Last updated: August 2016

The Centre for Dialogue and Reconciliation (CDR) aims to be a catalyst for peace in South Asia. It strives to do this through a process of dialogue and discourse, achieving peaceful settlements of conflicts with justice and equality. Its overall mission and eventual goal is to facilitate reconciliation between adversaries in South Asia.

Major achievements

The CDR has engaged in diverse activities in Mumbai, Punjab,New Delhi and Jammu-Kashmir. It organises training workshops for the youth, women, influential civil society members and elected Panchayat members at village level, field visits, research studies on environment and climate change impact, conferences, peace dialogues and Track-2 meetings. Some titles include:

  • Inter-Regional Civil Society Dialogue in Jammu and Kashmir
  • Dialogue between majority and minority communities in Jammu-Kashmir and Mumbai
  • Intra-Kashmir Cross-LoC Cvil Society Dialogue
  • Intra-Kashmir Cross-LoC Women’s Dialogue
  • Youth Dialogue and Training workshops
  • Peace Education Training for government school teachers
  • Indo-Pak  - Lawyers Dialogue, Teachers Dialogue, Water Dialogue and Track 2 Dialogue co-hosted with the Jinnah Institute of Pakistan
  • Reserch studies on - Impact of Violence on communities living close to the Line-Of Control in Jammu-Kashmir and Mumbai, Local Governance, Impact of Climate Change and Water issues 

Success story

CDR has done sustained work in Jammu-Kashmir for 15 years and helped towrds building peace infrastructure in that state. Throughout 2004, the Intra-Regional Dialogues evolved to become a series of Intra-Kashmir dialogues. In 2005, these brought together a significant number of people across the two Kashmirs, well ahead of the governmental process. As an outcome of these dialogues, a clear consensus emerged across the political spectrum regarding several important issues. Topics included:

  • The rejection of violence as a tool to resolve the conflict
  • The need for an inclusive dialogue process
  • The need for a solution applicable to all three regions and acceptable to all three parties
  • The importance of Kashmiris deciding their own future
  • Ceasefire and return of refugee arranements for those stranded across the line of contact
  • An end to human rights violations and a reduction of security forces in civilian areas

Not only was the information and dialogue outcome shared with civil society through several write-ups in local newspapers, but the resolutions were also brought to the attention of policy makers in the government. Some of the issues and concerns raised during the dialogues have been widely circulated and discussed by concerned people in the government. These are also published in the book - Beyond Borders.
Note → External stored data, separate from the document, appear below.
Relaxed structures from a DFT study of one Ag atom on free-standing monolayer 1H-WSe2 with one W vacancy

They can include metastable forms and reference structures, such as a clean host or a free molecule. Learned potentials proposed many of the starting structures, and made any amorphous part.

A slab (AgSe54W26, net moment 1 μB), relaxed in r2SCAN+rVV10:
81
Lattice="14.8463 8.5715 0 -14.8463 8.5715 0 0 0 17" pbc="T T F"
Se -0.035 2.023 6.739
Se 13.057 7.556 6.739
Se 1.862 16.046 6.72
Se 4.92 4.721 6.771
Se -4.944 4.75 6.758
Se -1.67 4.81 6.752
Se 1.647 4.79 6.765
Se -9.821 7.572 6.786
Se -6.577 7.595 6.764
Se -3.297 7.632 6.76
Se -0.006 7.632 6.768
Se 3.284 7.612 6.768
Se 6.569 7.577 6.76
Se 9.826 7.579 6.752
Se -11.605 10.411 6.823
Se 4.961 10.435 6.764
Se 8.241 10.444 6.758
Se -8.273 10.453 6.77
Se -4.969 10.459 6.768
Se -1.648 10.488 6.771
Se 1.638 10.476 6.77
Se 11.535 10.461 6.762
Se -6.632 13.298 6.768
Se -3.344 13.287 6.765
Se 3.359 13.257 6.786
Se 6.627 13.294 6.763
Se 0.008 13.382 6.823
W -1.694 2.922 8.417
W 1.58 2.908 8.438
W -6.582 5.689 8.433
W -3.311 5.735 8.43
W -0.009 5.731 8.433
W 3.294 5.714 8.439
W 6.568 5.679 8.435
W 4.942 8.54 8.434
W 8.205 8.537 8.43
W 11.45 8.544 8.417
W -8.203 8.551 8.442
W -4.944 8.56 8.434
W -1.654 8.582 8.435
W 1.642 8.574 8.437
W -9.922 11.395 8.446
W -6.624 11.401 8.438
W -3.321 11.4 8.438
W -0.002 11.433 8.446
W 3.32 11.366 8.442
W 6.609 11.393 8.433
W 9.886 11.413 8.423
W 5.006 14.23 8.449
W -4.987 14.252 8.433
W -1.748 14.287 8.438
W -11.477 8.457 8.471
W 1.764 14.248 8.471
Ag 0.221 16.992 8.601
Se -0.043 2.027 10.133
Se -4.94 4.743 10.098
Se 4.924 4.73 10.108
Se -1.673 4.8 10.103
Se 1.644 4.797 10.109
Se -9.79 7.566 10.12
Se -6.567 7.591 10.108
Se -3.297 7.626 10.105
Se -0.009 7.628 10.102
Se 3.287 7.613 10.105
Se 6.574 7.58 10.105
Se 9.834 7.586 10.103
Se 13.051 7.562 10.132
Se -11.602 10.431 10.084
Se 4.97 10.43 10.108
Se 8.249 10.444 10.098
Se -8.266 10.454 10.113
Se -4.969 10.456 10.105
Se -1.654 10.48 10.108
Se 1.64 10.469 10.113
Se 11.536 10.46 10.074
Se 3.38 13.233 10.12
Se -6.63 13.303 10.102
Se -3.352 13.287 10.109
Se 6.642 13.286 10.112
Se -0.008 13.37 10.084
Se 1.94 16 10.28

A slab (AgSe54W26, net moment 1 μB), relaxed in r2SCAN+rVV10:
81
Lattice="14.8463 8.5715 0 -14.8463 8.5715 0 0 0 17" pbc="T T F"
Se -0.001 2.217 6.72
Se -4.941 4.725 6.885
Se 4.939 4.725 6.885
Se -1.677 4.848 6.878
Se 1.675 4.848 6.878
Se -9.851 7.565 6.888
Se -6.591 7.579 6.893
Se -3.311 7.627 6.89
Se -0.001 7.647 6.886
Se 3.308 7.627 6.89
Se 6.589 7.579 6.893
Se 9.849 7.565 6.889
Se -11.596 10.419 6.915
Se -8.27 10.438 6.89
Se -4.977 10.442 6.893
Se 4.975 10.442 6.893
Se 8.268 10.438 6.89
Se 11.593 10.419 6.915
Se -1.658 10.46 6.9
Se 1.656 10.46 6.9
Se -6.622 13.289 6.896
Se -3.341 13.262 6.895
Se -0.001 13.299 6.923
Se 3.339 13.261 6.895
Se 6.62 13.289 6.896
Se -1.754 16.06 6.865
Se 1.753 16.059 6.863
Ag 0.001 0.232 8.399
W -1.607 2.942 8.528
W 1.604 2.942 8.528
W -0.001 5.759 8.55
W -6.582 5.673 8.56
W -3.325 5.731 8.556
W 3.323 5.731 8.556
W 6.58 5.673 8.56
W -11.52 8.453 8.559
W -8.233 8.535 8.56
W -4.962 8.549 8.564
W 4.959 8.549 8.564
W 8.23 8.535 8.56
W 11.518 8.453 8.56
W -1.656 8.566 8.565
W 1.654 8.566 8.565
W -9.921 11.391 8.553
W -6.626 11.387 8.563
W -3.332 11.376 8.568
W -0.001 11.393 8.575
W 3.33 11.375 8.568
W 6.624 11.387 8.563
W 9.919 11.391 8.553
W -4.979 14.237 8.565
W -1.704 14.183 8.581
W 1.701 14.183 8.58
W 4.977 14.237 8.565
Se -4.936 4.719 10.228
Se 4.934 4.719 10.228
Se -1.667 4.819 10.213
Se 1.665 4.819 10.212
Se -9.856 7.57 10.232
Se -6.594 7.577 10.23
Se -3.31 7.617 10.234
Se -0.001 7.631 10.235
Se 3.308 7.617 10.234
Se 6.592 7.577 10.23
Se 9.854 7.57 10.233
Se -11.614 10.426 10.175
Se -8.279 10.44 10.227
Se -4.982 10.439 10.238
Se 4.98 10.439 10.238
Se 8.277 10.44 10.227
Se 11.612 10.426 10.175
Se -1.662 10.454 10.239
Se 1.66 10.454 10.239
Se -6.627 13.289 10.23
Se -3.351 13.26 10.246
Se -0.001 13.298 10.235
Se 3.349 13.26 10.245
Se 6.625 13.289 10.23
Se -0.001 2.128 10.28
Se -1.755 16.069 10.259
Se 1.752 16.069 10.258

A slab (AgSe54W26, net moment 1 μB), relaxed in r2SCAN+rVV10:
81
Lattice="14.8463 8.5715 0 -14.8463 8.5715 0 0 0 17" pbc="T T F"
Se -12.946 7.473 6.718
Se -3.312 1.912 6.84
Se -0.04 2.044 6.801
Se -8.211 4.74 6.826
Se 4.922 4.746 6.831
Se -4.942 4.769 6.83
Se -1.671 4.827 6.823
Se 1.646 4.814 6.828
Se 8.215 4.75 6.832
Se -9.806 7.59 6.834
Se -6.572 7.615 6.829
Se 3.286 7.633 6.831
Se 6.571 7.599 6.828
Se 9.829 7.604 6.822
Se 13.052 7.58 6.794
Se -3.297 7.651 6.828
Se -0.007 7.652 6.832
Se -8.27 10.475 6.829
Se -4.969 10.479 6.831
Se -1.651 10.505 6.83
Se 1.64 10.494 6.828
Se 4.965 10.454 6.829
Se 8.244 10.466 6.829
Se -3.349 13.308 6.826
Se 3.371 13.266 6.833
Se -11.604 10.442 6.871
Se 0.001 13.397 6.867
W 4.924 2.845 8.501
W -4.961 2.863 8.498
W -1.694 2.942 8.497
W 1.578 2.927 8.501
W -9.84 5.68 8.5
W -6.582 5.71 8.5
W 3.294 5.735 8.5
W 6.568 5.7 8.5
W 9.86 5.702 8.498
W -3.311 5.756 8.5
W -0.009 5.752 8.499
Ag -14.625 8.442 8.496
W -11.477 8.479 8.501
W -8.203 8.573 8.501
W -4.944 8.582 8.5
W -1.653 8.604 8.5
W 1.641 8.595 8.5
W 4.942 8.561 8.5
W 8.205 8.559 8.499
W 11.451 8.566 8.495
W -6.624 11.422 8.5
W -3.32 11.421 8.499
W 3.32 11.387 8.5
W 6.61 11.415 8.5
W -0.002 11.455 8.499
W -1.747 14.312 8.494
W 1.764 14.27 8.498
Se 3.243 1.871 10.131
Se 0 13.399 10.127
Se -0.039 2.045 10.197
Se -8.212 4.74 10.175
Se 4.922 4.747 10.169
Se -4.941 4.768 10.169
Se -1.671 4.825 10.174
Se 1.646 4.814 10.171
Se 8.217 4.751 10.167
Se -9.805 7.59 10.167
Se -6.572 7.615 10.172
Se 3.285 7.634 10.169
Se 6.572 7.6 10.172
Se 9.833 7.605 10.173
Se 13.059 7.584 10.19
Se -3.296 7.651 10.172
Se -0.007 7.651 10.167
Se -8.269 10.475 10.172
Se -4.968 10.48 10.169
Se -1.65 10.506 10.168
Se 1.638 10.494 10.171
Se 4.965 10.454 10.172
Se 8.246 10.466 10.169
Se 11.536 10.481 10.153
Se -3.346 13.311 10.169
Se 3.369 13.267 10.166
Se -12.945 7.473 10.282

A slab (AgSe54W26, net moment 1 μB), relaxed in r2SCAN+rVV10:
81
Lattice="14.8463 8.5715 0 -14.8463 8.5715 0 0 0 17" pbc="T T F"
Se -0.04 2.094 6.8
Se -4.943 4.764 6.833
Se -1.666 4.848 6.812
Se 1.654 4.833 6.82
Se 4.938 4.75 6.833
Se 8.232 4.753 6.838
Se -9.834 7.588 6.82
Se -6.586 7.616 6.834
Se -3.308 7.648 6.831
Se 3.302 7.632 6.834
Se 6.592 7.603 6.833
Se 9.864 7.605 6.831
Se 13.123 7.578 6.821
Se -0.003 7.655 6.835
Se -8.264 10.474 6.833
Se -4.967 10.479 6.832
Se -1.657 10.488 6.833
Se 1.655 10.48 6.833
Se 4.969 10.455 6.831
Se 8.255 10.464 6.834
Se -3.329 13.313 6.831
Se 3.366 13.275 6.811
Se 6.628 13.314 6.835
Se 1.794 16.061 6.798
Se 3.255 1.879 6.87
Se 11.548 10.469 6.852
Se -0.006 13.338 6.851
Ag 0.32 0.185 8.497
W 4.934 2.849 8.502
W -4.952 2.86 8.503
W -1.704 2.987 8.502
W 1.605 2.966 8.501
W -6.583 5.711 8.502
W 3.304 5.732 8.502
W 6.582 5.703 8.504
W 9.88 5.705 8.505
W -3.309 5.752 8.502
W -0.004 5.758 8.502
W -11.476 8.479 8.501
W 11.494 8.547 8.504
W -8.23 8.568 8.502
W -4.954 8.583 8.502
W -1.659 8.593 8.502
W 1.654 8.587 8.502
W 4.956 8.562 8.503
W 8.229 8.558 8.504
W -6.617 11.42 8.503
W -3.321 11.42 8.503
W 0 11.425 8.502
W 3.327 11.401 8.502
W 6.612 11.411 8.502
W 1.735 14.174 8.5
W -1.698 14.253 8.504
W 4.984 14.261 8.501
Se 3.254 1.879 10.133
Se -0.041 2.092 10.202
Se 4.937 4.749 10.172
Se -4.943 4.765 10.172
Se -1.666 4.848 10.192
Se 1.653 4.832 10.183
Se 8.23 4.752 10.169
Se -9.835 7.587 10.182
Se -6.587 7.616 10.171
Se -3.307 7.648 10.173
Se 3.301 7.631 10.171
Se 6.591 7.603 10.175
Se 9.864 7.605 10.178
Se 13.125 7.577 10.186
Se -0.003 7.654 10.169
Se -8.265 10.473 10.172
Se -4.967 10.479 10.174
Se -1.656 10.488 10.171
Se 1.655 10.48 10.171
Se 4.969 10.456 10.174
Se 8.254 10.465 10.172
Se 11.549 10.471 10.154
Se -3.328 13.311 10.177
Se -0.004 13.338 10.152
Se 3.364 13.277 10.191
Se 6.627 13.314 10.169
Se 1.789 16.063 10.2

A slab (Se54W26), relaxed in r2SCAN+rVV10:
80
Lattice="14.8463 8.5715 0 -14.8463 8.5715 0 0 0 17" pbc="T T F"
Se -0.002 2.018 6.682
Se -1.661 4.832 6.728
Se 9.811 7.56 6.728
Se 11.564 10.444 6.71
Se -1.767 16.102 6.682
Se -4.95 4.749 6.756
Se 4.928 4.719 6.783
Se 1.659 4.787 6.76
Se -9.904 7.586 6.839
Se -6.605 7.592 6.787
Se -3.304 7.628 6.769
Se 0.002 7.639 6.771
Se 3.292 7.622 6.779
Se 6.568 7.585 6.769
Se -11.593 10.404 6.848
Se -8.278 10.44 6.796
Se -4.974 10.448 6.779
Se 8.239 10.45 6.756
Se -1.642 10.481 6.783
Se 1.646 10.486 6.796
Se 4.949 10.462 6.787
Se -6.635 13.288 6.771
Se -3.336 13.279 6.76
Se 3.305 13.322 6.839
Se 6.594 13.313 6.795
Se 0.021 13.376 6.848
Se 1.538 16.233 7.03
W -1.606 2.897 8.331
W 11.515 8.48 8.331
W 1.615 2.901 8.446
W -6.585 5.682 8.447
W -3.308 5.716 8.425
W -0.003 5.727 8.421
W 3.302 5.717 8.443
W 6.576 5.684 8.442
W -4.954 8.55 8.447
W 8.223 8.544 8.425
W -1.654 8.572 8.442
W 4.945 8.553 8.447
W -3.32 11.391 8.443
W 6.614 11.399 8.447
W 9.914 11.397 8.396
W -4.98 14.248 8.421
W -1.724 14.26 8.446
W -8.232 8.545 8.473
W 1.646 8.574 8.451
W -9.918 11.398 8.471
W -6.622 11.397 8.452
W -0.003 11.428 8.471
W 3.311 11.394 8.472
W 4.97 14.251 8.497
W -11.532 8.494 8.553
W 1.705 14.278 8.553
Se 0.014 1.845 9.966
Se 11.619 10.412 9.987
Se -1.61 16.175 9.965
Se 3.254 1.89 10.137
Se -4.923 4.712 10.091
Se -1.648 4.746 10.069
Se 4.933 4.745 10.12
Se 1.642 4.796 10.105
Se -6.576 7.58 10.125
Se -3.297 7.603 10.106
Se -0.008 7.613 10.106
Se 3.294 7.614 10.117
Se 6.594 7.591 10.106
Se 9.893 7.592 10.069
Se -4.966 10.449 10.117
Se 4.974 10.443 10.125
Se 8.285 10.446 10.091
Se -8.259 10.454 10.134
Se -1.662 10.464 10.12
Se 1.644 10.464 10.134
Se -6.617 13.31 10.106
Se -3.352 13.29 10.105
Se -0.029 13.346 10.137
Se 6.638 13.288 10.131
Se -9.83 7.575 10.174
Se 3.351 13.263 10.174
Se 1.81 16.075 10.318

In some instances, CDR has been instrumental in shaping government policies to answer specific needs and aspirations of the people. The policy change has been reflected in several governmental initiatives, including suggestions for opening travel and trade routes in all three regions. 

Since 2005,  CDR has organized over sixteen "Cross-LoC Dialogues" and is the only organzation to do so in Jammu-Kashmir.